By the end of day Monday, nearly 5,000 St. Paul residents had already voted early by returning absentee ballots to Ramsey County Elections.

There were especially strong showings in Ward 3, which spans Highland Park, Mac-Groveland and part of West Seventh Street, followed by Ward 1, which spans Frogtown, Summit-University and swathes of the North End and surrounding neighborhoods. Open seats on the St. Paul City Council in both those races have drawn a sizable and racially-diverse mix of candidates, energizing corners of the Black, Hmong and East African electorate.
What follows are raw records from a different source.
Simulation summary

Compound, Symmetry, Case, Theory, Result, observed
MgCdZnO3, P3m1, -, DFT-PBEsol, cell parameter a 3.099 Å; cell length c 7.704 Å; theoretical density 6.481 g/cm3; mean NN distance 2.166 Å; minimum first-shell distance around O 2.123 Å; longest O–X distance (X = first-shell neighbor) 2.334 Å, -
Pb3Mn2O7, I4/mmm, -, PBE+U, cell parameter a 3.907 Å; cell length c 20.69 Å, -
ordered PbZr0.5Ti0.5O3, "P4mm, tetragonal", -, DFT-PBE, cell parameter a 4.002 Å; theoretical density 7.558 g/cm3; mean NN distance 2.068 Å, -
Ga2Al2SbPAs2, Aem2, -3% biaxial strain in the (010) plane, DFT-r2SCAN, cell parameter a 7.877 Å; cell length b 8.280 Å; cell length c 11.12 Å; theoretical density 4.543 g/cm3; mean NN distance 2.404 Å; minimum first-shell distance around Ga 2.402 Å, -
yttrium sesquioxide, "R-3c, rhombohedral", -, DFT-PBE, cell parameter a 5.804 Å; cell length c 15.19 Å; theoretical density 5.078 g/cm3; mean NN distance 2.244 Å; minimum first-shell distance around O 2.244 Å; longest O–X distance (X = first-shell neighbor) 2.365 Å, "Y2O3 (cubic, Mn2O3 type, Ia-3): density 5.01 g/cm³ (X-ray cell dimensions)"
Ba-Mn-Au compound BaMnAu2, "P4/mmm, tetragonal", -0.5% biaxial strain in the (110) plane, DFT-PBEsol, cell parameter a 3.429 Å; cell length c 7.449 Å; theoretical density 11.11 g/cm3; mean NN distance 2.929 Å; minimum first-shell distance around Au 2.787 Å; longest Au–X distance (X = first-shell neighbor) 2.807 Å, -
Hf-Nb compound Hf3Nb4, "Fmm2, orthorhombic", -1.5% uniaxial strain along [010], DFT-PBE, cell parameter a 3.391 Å; cell length b 4.887 Å; cell length c 33.27 Å; theoretical density 10.93 g/cm3; mean NN distance 2.849 Å; minimum first-shell distance around Nb 2.761 Å, -
lanthanum iridium phosphide LaIrP, "I41md, tetragonal", -0.75% biaxial strain in the (110) plane, DFT-r2SCAN, cell parameter a 4.169 Å; cell length c 14.16 Å; theoretical density 9.774 g/cm3; mean NN distance 2.618 Å; minimum first-shell distance around Ir 2.383 Å; longest Ir–X distance (X = first-shell neighbor) 2.385 Å, "unstrained LaIrP (I41md): a = 4.149, c = 14.278 Å (X-ray diffraction)"
Al3P2As, "Imm2, orthorhombic", +1% uniaxial strain along [001], DFT-PBEsol, cell parameter a 3.906 Å; cell length b 11.71 Å; cell length c 5.591 Å; theoretical density 2.828 g/cm3; mean NN distance 2.385 Å; minimum first-shell distance around As 2.443 Å, -
cobalt palladium silicide Co3PdSi4, "R3, rhombohedral", +0.5% uniaxial strain along [0001], DFT-PBE, cell parameter a 6.379 Å; cell length c 7.997 Å; theoretical density 6.992 g/cm3; mean NN distance 2.349 Å; minimum first-shell distance around Co 2.336 Å; longest Co–X distance (X = first-shell neighbor) 2.831 Å, -
SnSi4CGe4, "R3m, rhombohedral", at 1 GPa, DFT-PBEsol, cell parameter a 3.816 Å; cell length c 47.63 Å; theoretical density 4.425 g/cm3; mean NN distance 2.310 Å; minimum first-shell distance around Si 2.250 Å; longest Si–X distance (X = first-shell neighbor) 2.387 Å, -
Pt4Pd2GeSi2, "Immm, orthorhombic", +3% uniaxial strain along [010], DFT-r2SCAN, cell parameter a 3.881 Å; cell length b 4.080 Å; cell length c 18.07 Å; theoretical density 13.02 g/cm3; mean NN distance 2.463 Å; minimum first-shell distance around Ge 2.519 Å, -
magnesium metagermanate, "C2/m, monoclinic", +2% biaxial strain in the (001) plane, DFT-PBEsol, cell parameter a 12.88 Å; cell length b 3.098 Å; cell length c 5.750 Å; theoretical density 4.287 g/cm3; mean NN distance 1.812 Å; minimum first-shell distance around Mg 2.020 Å, "unstrained MgGeO3 (ilmenite, R-3): density 4.97 g/cm³"
tantalum molybdenum sulfide Ta4MoS8, "P-3m1, trigonal", +1.5% uniaxial strain along [0001], PBE+D3(BJ), cell parameter a 3.278 Å; cell length c 24.37 Å; theoretical density 7.884 g/cm3; mean NN distance 2.464 Å; minimum first-shell distance around Ta 2.459 Å; longest Ta–X distance (X = first-shell neighbor) 2.476 Å, -
CdZn2O3, P3m1, -, DFT-PBEsol, cell parameter a 3.309 Å; cell length c 16.68 Å; theoretical density 6.116 g/cm3; mean NN distance 2.011 Å, -
gold germanide Au3Ge, "Fm-3m, cubic", at 15 GPa, DFT-r2SCAN, cell parameter a 6.389 Å; theoretical density 16.90 g/cm3; mean NN distance 2.766 Å, -
ordered MoS0.5SeTe0.5, "P3m1, trigonal", +0.5% biaxial strain in the (0001) plane, rev-vdW-DF2, cell parameter a 3.340 Å; cell length c 13.04 Å; theoretical density 6.714 g/cm3; mean NN distance 2.538 Å; minimum first-shell distance around S 2.443 Å; longest S–X distance (X = first-shell neighbor) 2.443 Å, -
ordered Ga0.5Al0.5N, "P3m1, trigonal", -1% uniaxial strain along [11-20], DFT-PBEsol, cell parameter a 3.146 Å; cell length c 5.104 Å; theoretical density 4.766 g/cm3; mean NN distance 1.906 Å; minimum first-shell distance around Ga 1.928 Å; longest Ga–X distance (X = first-shell neighbor) 1.959 Å, -
Ni-Al compound Ni5Al3, "Cmmm, orthorhombic", -2% biaxial strain in the (001) plane, DFT-PBEsol, cell parameter a 6.449 Å; cell length b 7.241 Å; cell length c 3.793 Å; theoretical density 7.021 g/cm3; mean NN distance 2.398 Å; minimum first-shell distance around Ni 2.370 Å, unstrained Ni5Al3 (Cmmm): density 6.7 g/cm³
TiMoN, Imma, -, DFT-PBEsol, cell parameter a 4.140 Å; cell length b 4.253 Å; cell length c 8.028 Å; theoretical density 7.417 g/cm3; mean NN distance 2.021 Å, -
HfTi3C2N2, Pmm2, -, DFT-PBEsol, cell parameter a 3.074 Å; cell length b 4.318 Å; cell length c 6.158 Å; theoretical density 7.601 g/cm3; mean NN distance 2.139 Å; minimum first-shell distance around C 2.116 Å, -
BaSr2Nb3O9, P4/mmm, -, DFT-r2SCAN, cell parameter a 4.052 Å; cell length c 12.21 Å; theoretical density 6.088 g/cm3; mean NN distance 2.190 Å; minimum first-shell distance around Ba 2.865 Å; longest Ba–X distance (X = first-shell neighbor) 2.919 Å, -
Ti7NbC4, R3m, -, DFT-PBE, cell parameter a 6.129 Å; cell length c 14.95 Å; theoretical density 4.875 g/cm3; mean NN distance 2.108 Å; minimum first-shell distance around Ti 2.093 Å; longest Ti–X distance (X = first-shell neighbor) 2.114 Å, -
ordered Nb0.5Ta0.5Si, "Pmm2, orthorhombic", -3% uniaxial strain along [001], DFT-PBEsol, cell parameter a 3.278 Å; cell length b 3.994 Å; cell length c 4.712 Å; theoretical density 8.886 g/cm3; mean NN distance 2.645 Å; minimum first-shell distance around Ta 2.644 Å, -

The St. Paul mayor’s office is backing a proposal to increase the city’s sales tax by a percentage point to 9.875%, which would be the highest sales tax in the state, to raise nearly $1 billion over 20 years for some 24 arterial road reconstructions, as well as high-priority park maintenance and four designated parks projects.

Potholes, taxes

Fed up with driving over potholes, Sarah Cooke went to the polls and cast a “yes” vote.

“I live on this side of town and we need better streets,” said Cooke, a longtime homeowner in Ward 6, shortly before polls closed for early voting on Monday afternoon at the Arlington Hills Community Center on Payne Avenue. “The street conditions are not great. A lot of them need repaving.”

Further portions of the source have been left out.